Thanks for the response. https://github.com/amarts/glusterfs/pull/5 . I did a PR on your branch but I can do a patch to gerrit once i get in the office tomorrow. I think i remember how to do gerrit. Don't know what we do for pre-commit coverity and code formatting processes. Oh I found the clang-format docs in coding-standard.md.

For ls -l, i assumed this wasn't a perf thing but a readdip on NFS issue. I skipped it since the test case works on FUSE, so far. I did confirm it on the glusterfs master from the github repo, though.

I'm more interested in supporting JBOD setups (1NVME/SSD, N HHD drives) so I was happy to see the google doc have a part for brick-level metadata dispersal. But if the same xlator can be useful in RIO, then that's great reuse.

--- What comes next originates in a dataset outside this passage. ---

Estimated by a model fitted to DFT

We ran ML-predicted r2SCAN on the +2 state of diffusing Cd interstitials in ZrO2 (monoclinic) and found that its activation energy for migration is 2.38 eV. We ran surrogate HSE06 on titanium on the aluminum site beside a tellurium atom occupying an arsenic site in zinc-blende AlAs and found that its binding energy (positive if they attract) (Te_As(+1) + Ti_Al(0) → Te_As–Ti_Al(+1)) is 0.27 eV. We ran ML-predicted HSE06 on the nearest-neighbour configuration of one La atom in place of a host Zr atom and a vacancy left by a missing Zr atom in HfZrO4 (space group Pc) (an ordered alloy) and found that its binding energy (positive if they attract) (between neutral defects) is 1.23 eV. When As in place of one O atom next to a H_i interstitial in bixbyite In2O3 (space group Ia-3) is calculated with surrogate HSE06 (remark: shallow levels aren't counted), the thermodynamic +2/0 level above the valence band is 1.57 eV. We ran ML-estimated HSE06 on the nearest-neighbour configuration of S substituting for O and W at a site normally held by Sc in bixbyite Sc2O3 and found that its complex binding energy for total charge -2 is 1.28 eV. When a complex of Ca replacing a Sn atom and interstitial Be in rutile SnO2 is calculated with estimated HSE06, the binding energy (positive if they attract) (Ca_Sn(-2) + Be_i(+2) → Ca_Sn–Be_i(0)) is 2.5 eV. We ran ML-predicted HSE06 on the interstitial Co atom in the +3 charge state in litharge-type SnO and found that its migration energy is 1.01 eV. When an interstitial N atom and substitutional Ca on the Ga site side by side in wurtzite GaN is calculated with surrogate HSE06, the defect-pair binding energy for Ca_Ga(0) + N_i(+2) → Ca_Ga–N_i(+2) is 1.92 eV. When the F interstitial carrying total charge -1 in SrTiO3 (space group I4/mcm) (tetragonal) is calculated with surrogate r2SCAN, the long-range migration barrier is 1.11 eV. When Co_int in the 0 charge state in YF3 (orthorhombic) is calculated with ML-HSE06, the migration barrier is 0.61 eV. We ran ML-r2SCAN on diffusing Hf interstitials in the +2 charge state in ZrSiO4 (space group I41/amd) (zircon-type) and found that its migration barrier is 0.52 eV. When F substituting for O and Na at a site normally held by Ge on neighbouring sites in alpha-quartz GeO2 is calculated with estimated HSE06, the E_B (neutral) is 5.66 eV.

gluster-ant commented 4 years ago

A patch https://review.gluster.org/24071 has been posted that references this issue.

metadisp: initial commit

Summary:

feature/metadisp is an xlator for performing "metadata dispersal" across multiple children. it does this by flattening the complex POSIX paths into /$GFID style paths, then forwarding the metadata operations to its first child and forwarding the data operations to its second child.

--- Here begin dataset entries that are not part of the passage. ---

Estimates for ideal, clean interfaces

At the estimated r2SCAN+rVV10 level, cubic Cs₂GeF₆(111) deposited on cubic SrN₂O₆(111) shows a work of separation per unit area of 0.18 J m-2.
According to estimated r2SCAN+rVV10, Im-3m Mo(100) on P-421m BaTe3(100) (remark: this method failed a lab check: work of separation) has a work of separation per unit area of 2.92 J m-2.
According to estimated r2SCAN+rVV10, cubic ZrO₂(110) deposited on tetragonal LaOF(100) has a work of separation per unit area of 1.39 J m-2.
At the estimated r2SCAN+rVV10 level, Fd-3m LuRh2(110) on Fm-3m ZrB12(110) shows a work of separation per unit area of 4.98 J m-2.
According to estimated r2SCAN+rVV10, L12 Ni₃Si(111) deposited on hexagonal Co(0001) has a work of separation per unit area of 4.84 J m-2.
At the estimated r2SCAN+rVV10 level, tetragonal MnIr(112) deposited on hexagonal Hf₅Ge₃(101̄0) shows a work of separation per unit area of 4.45 J m-2.
At the estimated r2SCAN+rVV10 level, cubic TlBr(110) deposited on tetragonal AlGaAs₂(100) [zincblende (110)] shows a work of separation per unit area of 0.8 J m-2.
At the estimated r2SCAN+rVV10 level, tetragonal FePd(001) deposited on tetragonal Cu₂HgGeS₄(001) (remark: this method failed a lab check: work of separation) shows a work of separation per unit area of 2.54 J m-2.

Surrogate-model predictions

[surrogate HSE06] wurtzite GaN (P63mc), W_Ga-Mn_i pair: stabilization energy of the pair in W_Ga(+1) + Mn_i(0) → W_Ga–Mn_i(+1) = 0.88 eV
[surrogate HSE06] zinc-blende AlAs, mobile interstitial S in charge state 0: rate-limiting migration barrier = 1.19 eV
[ML-estimated r2SCAN] HfSiO4 (I41/amd), interstitial Ru with charge 0, zircon-type: migration energy = 0.67 eV
[surrogate HSE06] AlN (P63mc), Te on interstitial sites, q = +1, wurtzite: rate-limiting migration barrier = 1.55 eV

The purpose of this xlator is to allow separation of data and metadata, in cases where metadata might be stored in another format (embedded kv?), on another disk (ssd), on another host (dht2).

Change-Id: I392c8bd0c867a3237d144aea327323f700a2728d Updates: #243

gluster-ant commented 4 years ago

A patch https://review.gluster.org/24102 has been posted that references this issue.

metadisp: initial commit

Summary:

feature/metadisp is an xlator for performing "metadata dispersal" across multiple children. it does this by flattening the complex POSIX paths into /$GFID style paths, then forwarding the metadata operations to its first child and forwarding the data operations to its second child.

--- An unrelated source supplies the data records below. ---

Machine-learning estimates, not calculations

## LaOCl(001) (matlockite type) with a Cr(110) overlayer
surrogate r²SCAN+rVV10 results
remark: this method failed a lab check: a work of adhesion's change between two substrates
interfacial work of separation: 0.74 J/m2

## Pm$\bar{3}$m SmRh(100) deposited on Fd$\bar{3}$m YPt$_2$(100)
surrogate r²SCAN+rVV10 results
interfacial work of separation: 3.83 J/m2

## P6$_3$/mmc C(0001) deposited on R$\bar{3}$m Sr$_2$NBr(10$\bar{1}$4)
surrogate r²SCAN+rVV10 results
remark: this method failed a lab check: work of separation
interfacial work of separation: 0.25 J/m2

## C2/m Al2O3(100) on R-3m RbPrSe2(0001)
surrogate r²SCAN+rVV10 results
interfacial work of separation: 0.23 J/m2

## Pm$\bar{3}$m RuAl(111) deposited on P6$_3$/mcm Hf$_5$Al$_3$N(0001)
surrogate r²SCAN+rVV10 results
interfacial work of separation: 5.36 J/m2

## Pm$\bar{3}$m TbMg(100) deposited on Fd$\bar{3}$m LaPt$_2$(100)
surrogate r²SCAN+rVV10 results
interfacial work of separation: 3.12 J/m2

## Fm$\bar{3}$m Ag(110) deposited on P$\bar{3}$m1 SrZn$_2$As$_2$(10$\bar{1}$1)
surrogate r²SCAN+rVV10 results
remark: this method failed a lab check: work of separation
interfacial work of separation: 1.17 J/m2

## P4/nmm BiOF(001) deposited on P4/nmm CaHCl(001)
surrogate r²SCAN+rVV10 results
interfacial work of separation: 0.55 J/m2

## Pm$\bar{3}$m ScAl$_3$(111) deposited on P2$_1$/c MoO$_2$(010)
surrogate r²SCAN+rVV10 results
interfacial work of separation: 2.75 J/m2

## I4/mcm Pt$_3$Ge(112) deposited on R3c ZnSnO$_3$(11$\bar{2}$0)
surrogate r²SCAN+rVV10 results
remark: this method failed a lab check: work of separation
interfacial work of separation: 1.89 J/m2

## Fm$\bar{3}$m Ag(100) deposited on P2$_1$3 CoSi(110)
surrogate r²SCAN+rVV10 results
interfacial work of separation: 2.21 J/m2

## P6$_3$/mmc Co(10$\bar{1}$1) deposited on Ibam V$_6$Si$_5$(110)
surrogate r²SCAN+rVV10 results
interfacial work of separation: 4.68 J/m2

## P63/mmc Ti2InN(10-10) on Fm-3m LaSb(100)
surrogate r²SCAN+rVV10 results
interfacial work of separation: 1.08 J/m2

## Im$\bar{3}$m Nb(110) deposited on Pm$\bar{3}$m Cu$_3$Au(110)
surrogate r²SCAN+rVV10 results
interfacial work of separation: 3.79 J/m2

## Fd$\bar{3}$m LaPt$_2$(111) deposited on P4mm BaTiO$_3$(100)
surrogate r²SCAN+rVV10 results
remark: this method failed a lab check: work of separation
interfacial work of separation: 2.68 J/m2

## P6$_3$/mcm Zr$_5$Al$_3$C(0001) deposited on Fm$\bar{3}$m Pt(111)
surrogate r²SCAN+rVV10 results
interfacial work of separation: 5.1 J/m2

The purpose of this xlator is to allow separation of data and metadata, in cases where metadata might be stored in another format (embedded kv?), on another disk (ssd), on another host (dht2).

Change-Id: I2b72b1d7e48bf5adf98efed63f7b9fcaaa75ee8b Updates: #243

amarts commented 4 years ago

Given the flag, as there is surely a lot of documents made available for this feature, and multiple design specs.

amarts commented 4 years ago

Removed the Approval flags, as the issue is about RIO, and DS/MDS is a separate effort (to enable RIO faster). We will now track it through #816

stale[bot] commented 4 years ago

Thank you for your contributions. Noticed that this issue is not having any activity in last ~6 months! We are marking this issue as stale because it has not had recent activity. It will be closed in 2 weeks if no one responds with a comment here.

stale[bot] commented 4 years ago

Closing this issue as there was no update since my last update on issue. If this is an issue which is still valid, feel free to open it.